» Your assignment: Copy every record exactly, with nothing left out.

» The records:
N -1.251 -3.655 1.549
N -5 -5.819 1.602
N -2.497 -5.821 1.583
B -3.747 -5.098 1.62
B -1.247 -5.096 1.593
B -2.499 -2.932 1.592
N -2.501 -1.488 1.56
N -3.748 -3.654 1.669
Pt -3.735 -8.682 3.287
B -4.987 -1.45 4.834
B -3.738 -12.266 4.939
N -8.739 -9.385 4.866
B -8.738 -7.942 4.886
B -7.49 -5.776 4.938
N 1.264 -5.047 4.892
B -6.239 -3.612 4.871
B -3.737 -3.613 4.94
N -4.986 -2.894 4.856
N -2.486 -2.886 4.936
N -4.987 -11.541 4.976
N -2.486 -11.544 4.957
B -7.492 -10.104 4.955
N -7.489 -7.219 4.972
N 0.017 -7.213 5.003
B 0.015 -5.769 4.969
N -6.241 -5.051 4.964
N -1.233 -5.045 5.013
B -1.236 -3.605 4.967
B -5.006 -10.102 5.07
B -2.465 -10.105 5.074
N -6.251 -9.377 5.094
N -1.222 -9.376 5.119
B -6.245 -7.93 5.136
B -4.997 -5.763 5.128
N -3.737 -5.051 5.071
N -3.735 -9.376 5.239
B -1.228 -7.927 5.164
B -2.479 -5.762 5.152
B -3.738 -7.888 5.301
N -5.013 -7.189 5.325
N -2.462 -7.189 5.34
N -9.973 -10.174 7.768
B -11.25 -9.477 7.792
B -7.506 -2.939 7.941
B -8.74 -9.433 7.954
N -8.736 -7.985 7.993
N -6.249 -3.65 8.023
B -4.989 -2.938 7.964
B -3.75 -13.756 8.118
N -7.497 -10.145 8.119
B -7.495 -7.26 8.134
N -3.744 -3.649 8.129
N -6.247 -12.309 8.214
N -3.748 -12.312 8.19
B -7.496 -11.587 8.154
B -4.997 -11.587 8.223
B -2.498 -11.591 8.194
N -4.997 -10.143 8.249
B -6.249 -9.421 8.205
B -1.245 -9.424 8.243
N -6.249 -7.979 8.224
B 0.005 -7.257 8.183
N -7.499 -5.815 8.154
N -4.999 -5.808 8.236
N 0.002 -5.812 8.183
B -6.248 -5.088 8.152
B -3.748 -5.088 8.221
B -1.248 -5.09 8.228
N -2.497 -10.147 8.253
B -3.746 -9.42 8.277
N -3.746 -7.975 8.286
N -1.243 -7.98 8.26
B -4.999 -7.253 8.257
B -2.493 -7.254 8.275
N -2.498 -5.81 8.267
B -7.491 -14.439 11.344
B -3.74 -7.943 11.344
N -2.487 -7.221 11.333
N -8.74 -13.711 11.367
N -6.239 -13.718 11.373
B -8.738 -12.268 11.424
B -6.238 -12.274 11.398
N -4.988 -11.552 11.407
N -7.487 -11.548 11.431
B -4.988 -10.108 11.392
N -6.236 -9.385 11.437
N -3.738 -9.387 11.352
B -6.24 -7.941 11.436
N -4.991 -7.218 11.359
B -4.989 -5.774 11.376
B -7.485 -10.104 11.503

A periodic cell (B48N48Pt, charge -1, net moment 1 μB), relaxed in HSE06:
97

» Result of the task:
N -1.251 -3.655 1.549
N -5 -5.819 1.602
N -2.497 -5.821 1.583
B -3.747 -5.098 1.62
B -1.247 -5.096 1.593
B -2.499 -2.932 1.592
N -2.501 -1.488 1.56
N -3.748 -3.654 1.669
Pt -3.735 -8.682 3.287
B -4.987 -1.45 4.834
B -3.738 -12.266 4.939
N -8.739 -9.385 4.866
B -8.738 -7.942 4.886
B -7.49 -5.776 4.938
N 1.264 -5.047 4.892
B -6.239 -3.612 4.871
B -3.737 -3.613 4.94
N -4.986 -2.894 4.856
N -2.486 -2.886 4.936
N -4.987 -11.541 4.976
N -2.486 -11.544 4.957
B -7.492 -10.104 4.955
N -7.489 -7.219 4.972
N 0.017 -7.213 5.003
B 0.015 -5.769 4.969
N -6.241 -5.051 4.964
N -1.233 -5.045 5.013
B -1.236 -3.605 4.967
B -5.006 -10.102 5.07
B -2.465 -10.105 5.074
N -6.251 -9.377 5.094
N -1.222 -9.376 5.119
B -6.245 -7.93 5.136
B -4.997 -5.763 5.128
N -3.737 -5.051 5.071
N -3.735 -9.376 5.239
B -1.228 -7.927 5.164
B -2.479 -5.762 5.152
B -3.738 -7.888 5.301
N -5.013 -7.189 5.325
N -2.462 -7.189 5.34
N -9.973 -10.174 7.768
B -11.25 -9.477 7.792
B -7.506 -2.939 7.941
B -8.74 -9.433 7.954
N -8.736 -7.985 7.993
N -6.249 -3.65 8.023
B -4.989 -2.938 7.964
B -3.75 -13.756 8.118
N -7.497 -10.145 8.119
B -7.495 -7.26 8.134
N -3.744 -3.649 8.129
N -6.247 -12.309 8.214
N -3.748 -12.312 8.19
B -7.496 -11.587 8.154
B -4.997 -11.587 8.223
B -2.498 -11.591 8.194
N -4.997 -10.143 8.249
B -6.249 -9.421 8.205
B -1.245 -9.424 8.243
N -6.249 -7.979 8.224
B 0.005 -7.257 8.183
N -7.499 -5.815 8.154
N -4.999 -5.808 8.236
N 0.002 -5.812 8.183
B -6.248 -5.088 8.152
B -3.748 -5.088 8.221
B -1.248 -5.09 8.228
N -2.497 -10.147 8.253
B -3.746 -9.42 8.277
N -3.746 -7.975 8.286
N -1.243 -7.98 8.26
B -4.999 -7.253 8.257
B -2.493 -7.254 8.275
N -2.498 -5.81 8.267
B -7.491 -14.439 11.344
B -3.74 -7.943 11.344
N -2.487 -7.221 11.333
N -8.74 -13.711 11.367
N -6.239 -13.718 11.373
B -8.738 -12.268 11.424
B -6.238 -12.274 11.398
N -4.988 -11.552 11.407
N -7.487 -11.548 11.431
B -4.988 -10.108 11.392
N -6.236 -9.385 11.437
N -3.738 -9.387 11.352
B -6.24 -7.941 11.436
N -4.991 -7.218 11.359
B -4.989 -5.774 11.376
B -7.485 -10.104 11.503

A periodic cell (B48N48Pt, charge -1, net moment 1 μB), relaxed in HSE06:
97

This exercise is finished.